[Opening Passage for review section]
There might be many reasons for such a pricing policy [Early-Bird Discounting]. Early bookings for example reduce uncertainty for airlines, who might be willing to forgo some profit in order to reduce this uncertainty. Introductory pricing in markets with network externalities might be another reason. Here we want to investigate intertemporal price discrimination between different customer groups, who enter the market at diferent points in time. One might think of holiday makers versus business travellers in the market for airline tickets. Holiday makers usually plan ahead and enter the market for a particular flight quite early, while business travellers often cannot plan well in advance. Additionally, the reservation price of business travellers is much higher than that of holiday makers. A monopolist airline will try to persuade as many low- valuation customers as possible to book early, such that it can charge higher prices later when the high-valuation customers have entered the market.

This is also interesting:

When customers with lower valuations for the good start searching earlier for cheap prices than consumers with higher valuations then it is possible to sell to these customers at early-bird discount prices, while the high valuation customers who enter later can be charged higher prices. The main objective of the monopolist is to get the low-valuation customers out of the market before the high-valuation customers arrive. The low-valuation customers accept early, as they anticipate that the prices will go up over time.
[Closing Passage for review section]
- **Prompt**: From the text on early-bird discounting, list the four points made about holiday makers and business travellers in the two sentences that begin "Holiday makers usually plan ahead" and "Additionally, the reservation price".
[Opening Provided data section]
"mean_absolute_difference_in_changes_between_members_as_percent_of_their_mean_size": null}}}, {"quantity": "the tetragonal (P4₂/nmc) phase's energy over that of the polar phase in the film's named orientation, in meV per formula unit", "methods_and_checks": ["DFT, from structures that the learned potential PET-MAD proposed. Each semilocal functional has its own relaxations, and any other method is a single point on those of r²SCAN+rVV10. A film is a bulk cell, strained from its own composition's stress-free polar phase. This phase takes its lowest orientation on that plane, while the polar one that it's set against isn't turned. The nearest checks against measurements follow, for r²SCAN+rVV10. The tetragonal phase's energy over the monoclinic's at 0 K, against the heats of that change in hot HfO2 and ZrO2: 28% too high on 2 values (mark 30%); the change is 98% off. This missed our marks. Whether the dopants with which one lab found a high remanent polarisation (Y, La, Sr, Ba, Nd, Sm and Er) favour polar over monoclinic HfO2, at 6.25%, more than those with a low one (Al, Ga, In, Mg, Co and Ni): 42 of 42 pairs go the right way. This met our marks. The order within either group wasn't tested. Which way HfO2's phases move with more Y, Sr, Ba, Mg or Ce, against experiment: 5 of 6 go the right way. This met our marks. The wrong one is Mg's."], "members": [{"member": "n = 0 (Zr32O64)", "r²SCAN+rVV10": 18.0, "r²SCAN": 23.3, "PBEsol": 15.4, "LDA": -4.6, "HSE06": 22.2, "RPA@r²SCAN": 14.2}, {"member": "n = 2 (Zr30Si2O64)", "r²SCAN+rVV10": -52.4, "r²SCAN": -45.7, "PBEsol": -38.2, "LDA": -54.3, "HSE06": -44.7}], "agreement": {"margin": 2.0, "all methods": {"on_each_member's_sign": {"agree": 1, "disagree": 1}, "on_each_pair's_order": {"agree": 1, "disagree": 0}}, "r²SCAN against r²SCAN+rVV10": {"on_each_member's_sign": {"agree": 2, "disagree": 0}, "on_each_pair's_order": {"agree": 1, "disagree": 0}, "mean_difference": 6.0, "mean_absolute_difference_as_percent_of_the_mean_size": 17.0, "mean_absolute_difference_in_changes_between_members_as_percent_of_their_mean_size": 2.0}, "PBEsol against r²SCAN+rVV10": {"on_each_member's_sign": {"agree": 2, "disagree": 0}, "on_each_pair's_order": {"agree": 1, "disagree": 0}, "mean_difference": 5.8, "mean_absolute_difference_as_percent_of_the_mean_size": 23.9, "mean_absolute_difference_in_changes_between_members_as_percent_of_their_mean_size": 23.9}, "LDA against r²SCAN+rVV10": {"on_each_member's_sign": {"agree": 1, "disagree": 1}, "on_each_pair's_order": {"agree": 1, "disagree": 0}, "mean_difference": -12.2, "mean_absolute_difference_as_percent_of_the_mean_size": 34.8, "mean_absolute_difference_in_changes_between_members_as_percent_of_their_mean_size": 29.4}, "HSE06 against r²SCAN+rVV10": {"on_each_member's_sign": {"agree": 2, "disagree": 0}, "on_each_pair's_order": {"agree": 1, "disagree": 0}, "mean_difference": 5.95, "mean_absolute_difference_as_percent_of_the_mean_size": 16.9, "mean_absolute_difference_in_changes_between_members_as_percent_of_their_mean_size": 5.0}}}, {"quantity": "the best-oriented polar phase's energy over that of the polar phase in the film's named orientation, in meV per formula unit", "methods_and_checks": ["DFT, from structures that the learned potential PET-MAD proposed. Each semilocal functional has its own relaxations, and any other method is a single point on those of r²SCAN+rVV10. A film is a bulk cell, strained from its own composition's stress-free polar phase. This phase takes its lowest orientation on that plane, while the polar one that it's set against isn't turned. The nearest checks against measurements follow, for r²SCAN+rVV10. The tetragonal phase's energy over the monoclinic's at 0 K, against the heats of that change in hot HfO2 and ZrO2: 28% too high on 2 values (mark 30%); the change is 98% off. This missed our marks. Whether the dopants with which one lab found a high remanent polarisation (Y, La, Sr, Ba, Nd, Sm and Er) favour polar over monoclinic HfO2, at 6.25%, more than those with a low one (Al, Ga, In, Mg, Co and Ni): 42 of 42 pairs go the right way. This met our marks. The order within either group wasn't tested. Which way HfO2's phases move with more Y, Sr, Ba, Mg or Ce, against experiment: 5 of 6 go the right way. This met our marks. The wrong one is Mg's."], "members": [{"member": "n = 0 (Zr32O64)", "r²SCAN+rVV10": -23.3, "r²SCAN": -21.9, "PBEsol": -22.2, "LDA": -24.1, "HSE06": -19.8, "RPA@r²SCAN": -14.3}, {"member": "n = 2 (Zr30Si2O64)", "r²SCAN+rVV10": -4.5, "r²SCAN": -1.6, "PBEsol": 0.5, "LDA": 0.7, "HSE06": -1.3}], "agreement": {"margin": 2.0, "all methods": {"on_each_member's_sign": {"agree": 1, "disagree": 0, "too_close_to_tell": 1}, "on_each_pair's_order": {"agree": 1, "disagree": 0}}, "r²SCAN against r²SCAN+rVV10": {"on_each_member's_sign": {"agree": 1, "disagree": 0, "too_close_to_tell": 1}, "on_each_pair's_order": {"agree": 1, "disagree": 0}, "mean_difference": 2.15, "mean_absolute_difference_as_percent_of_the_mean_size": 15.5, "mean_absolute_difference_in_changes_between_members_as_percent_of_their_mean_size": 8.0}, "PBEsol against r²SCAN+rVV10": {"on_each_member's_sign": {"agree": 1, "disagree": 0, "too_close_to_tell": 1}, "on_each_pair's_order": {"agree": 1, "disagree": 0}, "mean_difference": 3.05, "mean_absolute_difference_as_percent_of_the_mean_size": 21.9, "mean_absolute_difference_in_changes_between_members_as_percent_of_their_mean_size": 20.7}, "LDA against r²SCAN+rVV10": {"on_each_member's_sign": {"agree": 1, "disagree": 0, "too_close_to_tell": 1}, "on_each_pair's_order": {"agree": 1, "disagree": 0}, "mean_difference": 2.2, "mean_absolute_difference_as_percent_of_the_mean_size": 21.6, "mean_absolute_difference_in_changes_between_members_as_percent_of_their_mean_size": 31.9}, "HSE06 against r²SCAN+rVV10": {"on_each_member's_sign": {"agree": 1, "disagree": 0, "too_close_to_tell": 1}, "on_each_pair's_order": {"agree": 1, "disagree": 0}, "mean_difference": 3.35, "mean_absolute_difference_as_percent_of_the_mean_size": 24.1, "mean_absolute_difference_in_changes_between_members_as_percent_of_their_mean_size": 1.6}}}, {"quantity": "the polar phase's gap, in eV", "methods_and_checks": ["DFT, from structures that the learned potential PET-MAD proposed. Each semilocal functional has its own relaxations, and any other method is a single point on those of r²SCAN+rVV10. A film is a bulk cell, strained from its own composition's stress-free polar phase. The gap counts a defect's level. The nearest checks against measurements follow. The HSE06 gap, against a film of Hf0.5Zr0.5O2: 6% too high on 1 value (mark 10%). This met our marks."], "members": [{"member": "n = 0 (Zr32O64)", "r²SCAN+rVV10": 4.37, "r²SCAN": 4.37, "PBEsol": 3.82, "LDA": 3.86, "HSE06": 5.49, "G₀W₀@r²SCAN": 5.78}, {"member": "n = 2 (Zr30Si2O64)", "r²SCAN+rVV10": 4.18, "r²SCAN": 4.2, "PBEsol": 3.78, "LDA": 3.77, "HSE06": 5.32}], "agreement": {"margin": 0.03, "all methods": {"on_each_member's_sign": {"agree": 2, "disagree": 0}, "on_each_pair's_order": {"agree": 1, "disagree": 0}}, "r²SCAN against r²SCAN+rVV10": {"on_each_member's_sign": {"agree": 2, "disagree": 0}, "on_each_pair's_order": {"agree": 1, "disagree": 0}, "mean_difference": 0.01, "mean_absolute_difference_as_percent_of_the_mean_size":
[Closing Provided data section]
- **Result of this exercise**:
- Holiday makers usually plan ahead.
- Holiday makers enter the market for a particular flight quite early.
- Business travellers often cannot plan well in advance.
- The reservation price of business travellers is much higher than that of holiday makers.